=== THE PROBLEM ===
Lines below that include "calculated" are the answer; copy each one.
ENTRIES SUPPLIED START
tetragonal Cs2 H5 In1 (P4/mmm), uniaxial strain ε = -1% along [110] / r²SCAN / electron band mass: 0.42 m₀
rhombohedral Au2 Ga1 Ru1 Sc4 (R3̄m) / PBEsol+DMFT / largest persistent d-electron local moment in the paramagnet: 0.045 μB / maximum equal-time d-shell moment: 1.455 μB / quasiparticle mass enhancement: 1.019
monoclinic ordered GeS₀.₄Se₁.₆ (C2/m) / r2SCAN+rVV10 / mean distance d_avg of the 6 nearest atoms from the Ge site: 2.528 angstrom
rhombohedral Bi3 Ga4 Sb1 (R3m) / PET-MAD-S 1.6 (machine-learned potential) / cell volume per atom: 31 A^3/atom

gallium aluminum nitride (GaAlN2) (space group P3m1) was studied in PBEsol, where its E − E(Pmn21) equals 2.89 meV atom⁻¹.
First-principles data

Calculations on hcp strontium (space group P63/mmc) with r²SCAN yield a density of states within about 0.2 eV of the Fermi level of 1.262 states/eV per atom, a mean Fermi velocity of 3.348 10⁵ m/s, a Drude plasma energy (mean over directions) of 2.898 eV, a Drude plasma energy (in the basal plane) of 2.587 eV, a Drude plasma energy (along c) of 3.437 eV and a resistivity times mean free path, ρλ (mean over directions) of 28.25 10⁻¹⁶ Ω m².
With GGA-PBEsol, we obtain for ordered Si0.25Ge0.75O2 (space group Immm) a density of 5.728 g/cm³, a mean distance to the nearest neighbour of 1.831 Å, a lattice constant a of 5.670 Å, a lattice constant b of 6.174 Å, a lattice constant c of 6.194 Å and a mean distance from Ge to its 6 nearest neighbours of 1.889 Å.
Calculations on Pd3Rh (space group Pm-3m) with GGA-PBEsol yield a longitudinal speed of sound in a polycrystal of 5.214 km/s, a transverse speed of sound in a polycrystal of 2.539 km/s and an elastic Debye temperature of 349.8 K.
Calculations on pyrite-type OsS2 (space group Pa-3) with GGA-PBEsol (remark: doubtful) yield a density of states within about 0.4 eV of the Fermi level of 0.057 states/eV per atom.
Calculations on BeSO4 (space group I-4) with r²SCAN yield an elastic constant C33 of 102.2 GPa, an elastic constant C44 of 38.40 GPa, a Poisson's ratio (Hill average) of 0.121, a longitudinal speed of sound in a polycrystal of 5.817 km/s, a transverse speed of sound in a polycrystal of 3.819 km/s and an elastic Debye temperature of 549.8 K.
With GGA-PBEsol, we obtain for alpha-germanium monotelluride (-2% uniaxial strain along [1-100]) a transverse speed of sound in a polycrystal of 2.302 km/s and an elastic Debye temperature of 255.4 K. Experiment gives unstrained GeTe (R3m) a transverse speed of sound of 1.8 km/s (polycrystal, resonant ultrasound spectroscopy) and a Debye temperature of 166 K (calorimetric, low-temperature limit).
With GGA-PBEsol, we obtain for ordered Ga0.5Al0.5P (space group P3m1) (at 8 GPa) a lattice constant a of 3.744 Å, a lattice constant c of 6.177 Å, a density of 3.513 g/cm³, a mean distance to the nearest neighbour of 2.298 Å, a shortest distance from Ga to its first shell of neighbours of 2.298 Å and a longest distance from Ga to its first shell of neighbours of 2.301 Å.
With PET-OMAD-S (machine-learned potential), we obtain for hcp zirconium (at 6 GPa) (remark: without LO-TO splitting) a highest zone-center phonon of 186 cm⁻¹.
Calculations on delta-AuSn (space group P63/mmc) (at 2 GPa) with GGA-PBEsol yield a phonon-limited resistivity at 300 K of 10.6 μΩ cm. Experiment gives AuSn (nickel arsenide structure, P63/mmc) at ambient pressure a resistivity of 10 μΩ cm (298 K, approximate).
With GGA-PBEsol, we obtain for KLaO2 (space group R-3m) a volume of 18.2 Å³ per atom. In experiments on it, the volume is 18.49 Å³/atom (diffraction).
With DFT-LDA, we obtain for LiBiSe2 (space group R-3m) an electron effective mass of 0.17 electron masses.
With optB88-vdW, we obtain for β′-MgAg (+2.4% biaxial strain in the (110) plane, other dimensions held) (remark: doubtful) an energy relative to the unstrained cell of 10.33 meV/atom.
Calculations on HfWAlC (space group P-6m2) with revPBE yield a formation energy of -0.39 eV per atom.
With r²SCAN, we obtain for KO3Br (space group R3m) a calculated band gap of 3.93 eV.
Calculations on lithia (Li2O) (space group Fm-3m) (at 5 GPa) with GW (G0W0@PBE) yield a calculated band gap of 7.57 eV. In the lab, Li2O (Fm-3m) at ambient pressure shows a band gap of 8.0 eV.
Calculations on ditantalum boride (Ta2B) (space group P-3m1) with GGA-PBE yield a volume of 14.7 Å³ per atom. As measured, Ta2B (I4/mcm) has a volume of 13.56 Å³/atom (diffraction).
ENTRIES SUPPLIED END
=== ANSWER TO THIS TASK ===
With r²SCAN, we obtain for KO3Br (space group R3m) a calculated band gap of 3.93 eV.
Calculations on lithia (Li2O) (space group Fm-3m) (at 5 GPa) with GW (G0W0@PBE) yield a calculated band gap of 7.57 eV. In the lab, Li2O (Fm-3m) at ambient pressure shows a band gap of 8.0 eV.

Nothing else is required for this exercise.